Susan Gross Sholinsky, Member of the Firm in the Employment, Labor & Workforce Management practice, in the firm’s New York office, was quoted in Business Insurance, in “Federal Courts Still Split on Employers Asking Salary History Questions,” by Judy Greenwald.
Following is an excerpt:
The U.S. Supreme Court’s Feb. 25 decision to remand a federal Equal Pay Act case issued by the 9th U.S. Circuit Court of Appeals because of the death of the judge who wrote it means a circuit court split over the issue of whether employers can ask job candidates about their salary history stands, at least for now.
But many employers are already issuing rules forbidding questions about salary history in response to the growing number of states and other governmental entities that prohibit these queries, experts say.
Justice Stephen Reinhardt died on March 29, 2018, before the April 9, 2018, en banc opinion in Aileen Rizo v. Jim Yovino, Fresno County Superintendent of Schools was issued by the San Francisco-based appeals court.
Ms. Rizo, a math consultant for the Fresno County, California, schools, charged she was given a starting salary less than a male math consultant who had been hired.
The 9th Circuit’s strongly worded opinion in Ms. Rizo’s favor replaced an April 2017 ruling by a three-judge 9th Circuit panel and affirmed a ruling by the U.S. District Court in Fresno that denied Fresno County summary judgment in the case. The ruling held it is “impermissible to rely on prior salary to set initial wages.”

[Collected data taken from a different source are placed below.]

Relaxed structures: TaWS3Se

In a sheet of TaWS3Se, one S atom in 18 (site 1 of 3) was replaced by N, P or Cl. All runs used one cell of 36 atoms, in which the atoms and the in-plane lattice relaxed.

A sheet of TaWS3Se, relaxed in r2SCAN:
36
Lattice="9.9081 5.7275 0 -9.9081 5.7275 0 0 0 16.302" pbc="T T F"
S -8.257 4.78 6.526
S -4.954 4.78 6.526
S -1.651 4.78 6.526
S 1.651 4.78 6.526
S 4.954 4.78 6.526
S 8.257 4.78 6.526
S -3.303 1.962 6.608
S 0 1.962 6.608
S 3.303 1.962 6.608
S -3.303 7.689 6.608
S 0 7.689 6.608
S 3.303 7.689 6.608
W -4.954 2.934 8.095
W -1.651 2.934 8.095
W 1.651 2.934 8.095
W 4.954 2.934 8.095
Ta -6.605 5.706 8.078
Ta -3.303 5.706 8.078
Ta 0 5.706 8.078
Ta 3.303 5.706 8.078
Ta 6.605 5.706 8.078
W -1.651 8.661 8.095
W 1.651 8.661 8.095
Ta 0 11.433 8.078
S -8.257 4.788 9.631
S -4.954 4.788 9.631
S -1.651 4.788 9.631
S 1.651 4.788 9.631
S 4.954 4.788 9.631
S 8.257 4.788 9.631
Se -3.303 1.959 9.773
Se 0 1.959 9.773
Se 3.303 1.959 9.773
Se -3.303 7.687 9.773
Se 0 7.687 9.773
Se 3.303 7.687 9.773

N substituting for S (site 1 of 3) in a sheet of TaWS3Se, 1 in 18, relaxed in r2SCAN:
36
Lattice="9.8632 5.6986 0 -9.8632 5.6986 0 0 0 16.302" pbc="T T F"
S -4.926 4.744 6.483
S -1.624 4.713 6.512
S 1.624 4.713 6.512
S 4.926 4.744 6.483
S -8.244 4.798 6.505
S 8.244 4.798 6.505
S -3.229 1.95 6.595
S 3.229 1.95 6.595
S -3.282 7.648 6.555
S 3.282 7.648 6.555
S 0 7.652 6.578
N 0 1.939 7.241
Ta -6.571 5.67 8.048
Ta -3.29 5.687 8.041
Ta 3.29 5.687 8.041
Ta 6.571 5.67 8.048
Ta 0 0.085 8.089
W -4.941 2.906 8.057
W -1.529 2.881 8.111
W 1.529 2.881 8.111
W 4.941 2.906 8.057
Ta 0 5.672 8.067
W -1.655 8.624 8.059
W 1.655 8.624 8.059
S -8.218 4.77 9.61
S -4.924 4.751 9.6
S -1.652 4.767 9.621
S 1.652 4.767 9.621
S 4.924 4.751 9.6
S 8.218 4.77 9.61
Se -3.28 1.949 9.737
Se 3.28 1.949 9.737
Se -3.286 7.645 9.746
Se 3.286 7.645 9.746
Se 0 7.669 9.741
Se 0 1.963 9.989

N substituting for S (site 1 of 3) in a sheet of TaWS3Se, 1 in 18, relaxed in PBEsol:
36
Lattice="9.7469 5.634 0 -9.7469 5.634 0 0 0 16.302" pbc="T T F"
S -8.141 4.734 6.503
S -4.869 4.688 6.484
S -1.602 4.662 6.508
S 1.602 4.662 6.508
S 4.869 4.688 6.484
S 8.141 4.734 6.503
S -3.247 7.563 6.546
S 3.247 7.563 6.546
S -3.201 1.932 6.581
S 3.201 1.932 6.581
S 0 7.572 6.557
N 0 1.934 7.235
Ta -3.243 5.628 8.043
Ta 3.243 5.628 8.043
Ta 0 0.082 8.078
W -1.537 2.842 8.105
W 1.537 2.842 8.105
W -4.881 2.867 8.06
W 4.881 2.867 8.06
Ta -6.49 5.618 8.051
Ta 0 5.634 8.061
Ta 6.49 5.618 8.051
W -1.633 8.515 8.059
W 1.633 8.515 8.059
S -8.123 4.712 9.611
S -4.864 4.696 9.609
S -1.626 4.71 9.624
S 1.626 4.71 9.624
S 4.864 4.696 9.609
S 8.123 4.712 9.611
Se -3.245 1.925 9.757
Se 3.245 1.925 9.757
Se -3.247 7.556 9.759
Se 0 7.582 9.759
Se 3.247 7.556 9.759
Se 0 1.939 9.974

P substituting for S (site 1 of 3) in a sheet of TaWS3Se, 1 in 18, relaxed in r2SCAN:
36
Lattice="9.9158 5.739 0 -9.9158 5.739 0 0 0 16.302" pbc="T T F"
S -4.957 4.783 6.518
S -1.661 4.825 6.525
S 1.661 4.825 6.525
S 4.957 4.783 6.518
S -1.671 10.506 6.516
S 1.671 10.506 6.516
S -3.311 1.954 6.606
S 3.311 1.954 6.606
S -3.309 7.7 6.609
S 0 7.703 6.615
S 3.309 7.7 6.609
P 0 1.963 6.669
W -4.962 2.942 8.094
W 4.962 2.942 8.094
W -1.657 2.972 8.079
W 1.657 2.972 8.079
Ta -6.604 5.71 8.068
Ta -3.326 5.724 8.085
Ta 0 5.708 8.086
Ta 3.326 5.724 8.085
Ta 6.604 5.71 8.068
W -1.658 8.67 8.097
W 1.658 8.67 8.097
Ta 0 11.419 8.057
S -8.254 4.796 9.632
S -4.967 4.793 9.639
S -1.654 4.815 9.643
S 1.654 4.815 9.643
S 4.967 4.793 9.639
S 8.254 4.796 9.632
Se -3.301 1.955 9.76
Se 0 1.96 9.762
Se 3.301 1.955 9.76
Se -3.309 7.702 9.778
Se 0 7.715 9.774
Se 3.309 7.702 9.778

P substituting for S (site 1 of 3) in a sheet of TaWS3Se, 1 in 18, relaxed in PBEsol:
36
Lattice="9.7992 5.6709 0 -9.7992 5.6709 0 0 0 16.302" pbc="T T F"
S -4.903 4.727 6.519
S 4.903 4.727 6.519
S -1.641 4.765 6.521
S 1.641 4.765 6.521
S -1.651 10.376 6.514
S 1.651 10.376 6.514
S -3.282 1.937 6.591
S 3.282 1.937 6.591
S -3.27 7.612 6.596
S 0 7.614 6.597
S 3.27 7.612 6.596
P 0 1.949 6.662
W -4.907 2.901 8.095
W -1.651 2.924 8.077
W 1.651 2.924 8.077
W 4.907 2.901 8.095
Ta -6.533 5.658 8.07
Ta -3.285 5.665 8.085
Ta 0 5.66 8.082
Ta 3.285 5.665 8.085
Ta 6.533 5.658 8.07
W -1.638 8.556 8.095
W 1.638 8.556 8.095
Ta 0 11.286 8.058
S -8.16 4.733 9.639
S -4.912 4.737 9.642
S 4.912 4.737 9.642
S 8.16 4.733 9.639
S -1.634 4.752 9.643
S 1.634 4.752 9.643
Se -3.269 1.933 9.777
Se 0 1.936 9.765
Se 3.269 1.933 9.777
Se -3.268 7.61 9.791
Se 0 7.619 9.788
Se 3.268 7.61 9.791

Cl substituting for S (site 1 of 3) in a sheet of TaWS3Se, 1 in 18, relaxed in r2SCAN:
36
Lattice="9.9081 5.7219 0 -9.9081 5.7219 0 0 0 16.302" pbc="T T F"
Cl 0 1.949 6.513
S -8.262 4.772 6.532
S -4.971 4.787 6.537
S -1.657 4.77 6.529
S 1.657 4.77 6.529
S 4.971 4.787 6.537
S 8.262 4.772 6.532
S -3.324 1.966 6.603
S 3.324 1.966 6.603
S -3.299 7.685 6.611
S 0 7.675 6.613
S 3.299 7.685 6.611
W -4.961 2.935 8.096
W -1.69 2.926 8.093
W 1.69 2.926 8.093
W 4.961 2.935 8.096
Ta -6.63 5.721 8.089
Ta -3.312 5.705 8.079
Ta 0 5.685 8.08
Ta 3.312 5.705 8.079
Ta 6.63 5.721 8.089
W -1.647 8.646 8.099
W 1.647 8.646 8.099
Ta 0 11.406 8.094
S -8.27 4.778 9.643
S -4.963 4.791 9.63
S -1.66 4.765 9.628
S 1.66 4.765 9.628
S 4.963 4.791 9.63
S 8.27 4.778 9.643
Se 0 1.953 9.725
Se -3.309 1.971 9.785
Se 3.309 1.971 9.785
Se -3.301 7.679 9.778
Se 0 7.669 9.777
Se 3.301 7.679 9.778

Cl substituting for S (site 1 of 3) in a sheet of TaWS3Se, 1 in 18, relaxed in PBEsol:
36
Lattice="9.7863 5.6518 0 -9.7863 5.6518 0 0 0 16.302" pbc="T T F"
Cl 0 1.929 6.53
S -8.158 4.713 6.525
S -4.908 4.723 6.529
S -1.636 4.712 6.522
S 1.636 4.712 6.522
S 4.908 4.723 6.529
S 8.158 4.713 6.525
S -3.279 1.941 6.588
S 3.279 1.941 6.588
S -3.257 7.593 6.597
S 0 7.583 6.598
S 3.257 7.593 6.597
W -4.898 2.894 8.093
W -1.663 2.889 8.093
W 1.663 2.889 8.093
W 4.898 2.894 8.093
Ta -3.271 5.641 8.078
Ta 0 5.623 8.08
Ta 3.271 5.641 8.078
Ta -6.543 5.656 8.089
Ta 6.543 5.656 8.089
W -1.625 8.537 8.096
W 1.625 8.537 8.096
Ta 0 11.275 8.093
S -8.166 4.719 9.649
S -4.899 4.727 9.638
S -1.639 4.708 9.635
S 1.639 4.708 9.635
S 4.899 4.727 9.638
S 8.166 4.719 9.649
Se 0 1.931 9.748
Se -3.266 1.944 9.795
Se 3.266 1.944 9.795
Se -3.26 7.584 9.786
Se 0 7.576 9.787
Se 3.26 7.584 9.786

All 11 judges who heard the case en banc agreed Ms. Rizo should prevail, but five of the judges held it should be on different grounds than those expressed in the majority opinion.
In its unsigned ruling, the Supreme Court said, “By counting Judge Reinhardt’s vote, the court deemed Judge Reinhardt’s opinion to be a majority opinion, which means that it constitutes a precedent that all future Ninth Circuit panels must follow.”
“Without Judge Reinhardt’s vote, the opinion attributed to him would have been approved by only 5 of the 10 members of the en banc panel who were still living when the decision was filed. Although the other five living judges concurred in the judgment, they did so for different reasons. The upshot is that Judge Reinhardt’s vote made a difference.”
The 9th Circuit “effectively allowed a deceased judge to exercise the judicial power of the United States after his death. But federal judges are appointed for life, not for eternity,” said the court, in remanding the case for further proceedings. …
“It’s likely that the 9th Circuit will come out with another decision” in Ms. Rizo’s favor, but “it may or may not be as strong” as Judge Reinhardt’s opinion, said Susan Gross Sholinsky, a member of law firm Epstein Becker & Green PC in New York.